FTX is slated to submit this plan to a U.S. bankruptcy court by December 16th, but this doesn’t guarantee a full 90% recovery for their losses. However, it is expected that the former exchange will submit its proposal to a U.S. bankruptcy court on time.
Sam Bankman-Fried, the former majority shareholder and co-founder of FTX, is on trial in New York on charges of utilizing customer accounts unlawfully to finance the operations of his investment firm, Alameda Research.
According to a statement , the liquidators, under the direction of administrator John Ray, plan to reimburse FTX’s clients with approximately 90% of the “distributable” value, or assets, that they are able to retrieve.
In contrast to the $9 billion asserted by the platform’s creditors, a progress report at the end of August stated that $7.8 billion had been recovered since the bankruptcy filing.
According to Andrew Entwistle, a consumer protection lawyer at Entwistle & Cappucci LLP, “Customers are projected to recover a substantial portion of their losses.”
However, crypto legal expert David Lesperance says that it is not only the actual customers, but those who bought the exchange’s claims at a substantial discount — like NYU Sterns Professor and influential podcaster Scott Galloway — who will get money back.
“Many FTX customers either didn’t have faith in recovery or the luxury of waiting for a payout and sold to their claims at discounts around 25 cents on the dollar,” Lesperance said.
The plan needs to be turned in by December 16 in order for Wilmington, Delaware-based federal judge John Dorsey to approve it.
The liquidators issued a warning, stating that a number of factors, including changes in the value of the digital assets that comprise a portion of the holdings, will determine the ultimate amount of recovered assets, which has not yet been determined.
Lesperance says that while some of the customer money went into assets that have disappeared in the crypto winter, others were invested in companies that saw an excellent ROI, such as Anthrophic.
“The money that went into crypto currencies are subject to this asset classes historical volatility, which means that the final recovered amount will not be known until the final liquidation,” he commented.
Customers of both exchanges “currently anticipate that FTX’s debtors will not be paid in full,” the statement said.
With the first major milestone of getting users their money back only coming in December, it is uncertain when the funds will start hitting people’s bank accounts. It is touted to be a long and laborious process, and with the plan only going to court at the end of the year, there could still be years to wait.
On the plus side, there are already funds that have made their way back into the hands of those owing customers, so that piece of the puzzle is complete. Still, with claims being bought and sold, and the ongoing trial of Bankman-fried to contend with, it is not worth getting too excited, too soon.

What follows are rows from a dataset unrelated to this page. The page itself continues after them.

Estimated by a model fitted to DFT

monoclinic ZrO2 in P21/c, interstitial Cu next to interstitial Li / estimated HSE06 (remark: shallow levels aren't counted) / E_CBM - E(4+/3+) 4.78 eV
ZnO, (P_O–Li_Zn) defect complex / ML-HSE06 (remark: shallow levels aren't counted) / E_CBM - E(5+/4+) 2.18 eV
baddeleyite-type HfO2, (In_Hf–Fe_Hf) defect complex / ML-HSE06 (remark: shallow levels aren't counted) / E_CBM - E(2-/3-) 2.06 eV
4H-SiC in P63mc, Mg on C's site next to O on C's site / ML-predicted HSE06 (remark: shallow levels aren't counted) / E_CBM - E(+/0) 1.96 eV
zinc-blende GaAs in F-43m, Cu on Ga's site next to F on As's site / ML-HSE06 (remark: shallow levels aren't counted) / E_CBM - E(0/2-) 0.03 eV
wurtzite AlN in P63mc, Mg on Al's site next to Mn on Al's site / surrogate HSE06 (remark: shallow levels aren't counted) / E_CBM - E(0/-) 3.76 eV
diamond cubic Si in Fd-3m, interstitial Co next to interstitial Cu / ML-predicted HSE06 (remark: shallow levels aren't counted) / E_CBM - E(2+/+) 0.59 eV
GaN, defect pair of the vanadium interstitial and the Cr interstitial / ML-predicted HSE06 (remark: shallow levels aren't counted) / E_CBM - E(4+/3+) 2.52 eV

The task of tidying up the mess left by Sam Bankman-Fried, the founder and former CEO of FTX, falls to John Ray III. Given the large number of former clients who are still unpaid and the about $8 billion balance sheet shortfall, restarting FTX is being considered as one of the simplest methods to expedite the recovery of clients’ assets.

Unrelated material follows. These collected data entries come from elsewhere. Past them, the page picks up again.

Surrogate-model predictions

Within ML-r²SCAN+rVV10, Hf2Te(001) on top of BaMg2Bi2(10-11) (remark: this method failed a lab check: work of separation) is found to have a W_sep of 0.7 J/m2.

Within ML-r²SCAN+rVV10, zinc(0001) on top of gallium arsenide (111)A (remark: this method failed a lab check: work of separation) is found to have a W_sep of 1 J/m2.

P63/mmc CrSb(10-10) on Fm-3m YSe(100) was studied in ML-r²SCAN+rVV10, where its W_sep equals 1.2 J/m2.

FeAl6(100) on top of ZrCoBi(110) was studied in ML-r²SCAN+rVV10 (remark: this method failed a lab check: work of separation), where its W_sep equals 2.5 J/m2.

Within ML-r²SCAN+rVV10, YMg(110) on top of Sr3SnO(100) is found to have a W_sep of 1.4 J/m2.

ZrRu(100) on top of ruthenium dioxide (110) was studied in ML-r²SCAN+rVV10, where its W_sep equals 6 J/m2.

Fm-3m Ni(111) on Pm-3m YPd3(111) was studied in ML-r²SCAN+rVV10, where its W_sep equals 3.4 J/m2.

Within ML-r²SCAN+rVV10, the O-ended delafossite-type PtCoO2(01−11)–lead(111) interface (remark: this method has passed no lab check, and failed one on pairs that react) is found to have a W_sep of 1.7 J/m2.

Within ML-r²SCAN+rVV10, Im-3m Mo(100) on P-6m2 ZrTe(11-20) is found to have a W_sep of 3 J/m2.

Within ML-r²SCAN+rVV10, Pm-3m CoGa(110) on Fm-3m ErAs(100) is found to have a W_sep of 1.8 J/m2.

Within ML-r²SCAN+rVV10, the N-ended ε-Fe2N-type ditantalum nitride (0001)–zirconium(0001) interface (remark: this method has passed no lab check, and failed one on pairs that react) is found to have a W_sep of 4.6 J/m2.

body-centered cubic tungsten(110) on top of calcium monophosphide (10-10) was studied in ML-r²SCAN+rVV10 (remark: this method failed a lab check: work of separation), where its W_sep equals 2.9 J/m2.

Within ML-r²SCAN+rVV10, aluminum carbide (0001) on top of K2MgH4(001) is found to have a W_sep of 0.4 J/m2.

AuSn(10-11) on top of rhombohedral indium monoselenide (0001) was studied in ML-r²SCAN+rVV10 (remark: this method failed a lab check: work of separation), where its W_sep equals 0.4 J/m2.

platinum digermanide (110) on top of HoRh(111) was studied in ML-r²SCAN+rVV10, where its W_sep equals 3.1 J/m2.

titanium carbide (100) on top of manganese antimonide (10-11) was studied in ML-r²SCAN+rVV10, where its W_sep equals 2.2 J/m2.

“Together, starting in the most challenging financial disaster I have seen, the debtors and their creditors have created enormous value from a situation that easily could have been a near-total loss for customers,” claimed the new FTX 2.0 CEO John Ray III.
Lesperance explained that while previously criticized for his fees, John Ray seems to have proven his worth.
“Given the disorganisation and lack of record keeping of FTX, tracing and securing this level of recoverable assets is quite commendable. This performance proves that sometimes Boomers can still be useful,” he concluded.
Approximately $8 billion in client cash was missing when FTX filed for bankruptcy, according to the Manhattan US Attorney’s Office.
The prosecution alleges that these monies were utilized to finance Alameda’s hazardous ventures in addition to political contributions and real estate purchases.
Sam Bankman-Fried insists he did nothing improper.